Monday, June 17, 2013

Taxation: UK's HMRC used as hook for phishing fraud

The spam appears to come from HM Revenue and Customs at easyupdate -at- hmrc.gov.uk. It's headed "HMRC - Notification Letter #7747" and, fortunately, its addressee field shows "undisclosed recipients" - which in Mozilla's Thunderbird is usually an indicator of a spam shot.

The letter has a couple of grammatical mistakes but, unfortunately, in the UK's Civil Service, where even some of its PR officers struggle with the basics of the language, poor English is no longer a reliable indicator of authenticity or otherwise.

the mail says " You received a Tax Refund on your Visa or MasterCard. Complete the form, and get your Tax Refund. *(Your refund amount is £203)* _Download and fill out the form attached to this email_ © 2013 - HM Revenue & Customs. All rights reserved"

Attached is an html file which takes users to a tmp directory at /tamaspiros.co.uk.

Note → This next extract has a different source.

DFT results

Within PBEsol, Si: silicon with 1 As and 1 B added, and 1 Si removed, in charge state +1, structure 77aed7 is found to have a net change in energy since the start of -0.26 eV.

There is a form which asks for name, address as listed for the account, the card holder name, date of birth, again address, town, "Province / County" (the UK does not have provinces so no HMRC form would include this item), phone number.

Then it asks for Debit Card information, saying that the refund will be made to a debit card (HMRC does not do this - it credits bank accounts), the account number, sort code, the debit card number, expiry date and the security code. Basically, the only thing not asked for are answers to common telebanking security questions.

The simplicity of the message and the fact that the form, when opened, automatically imports HMRC logos so as to look official make this a "Likely to succeed" fraud.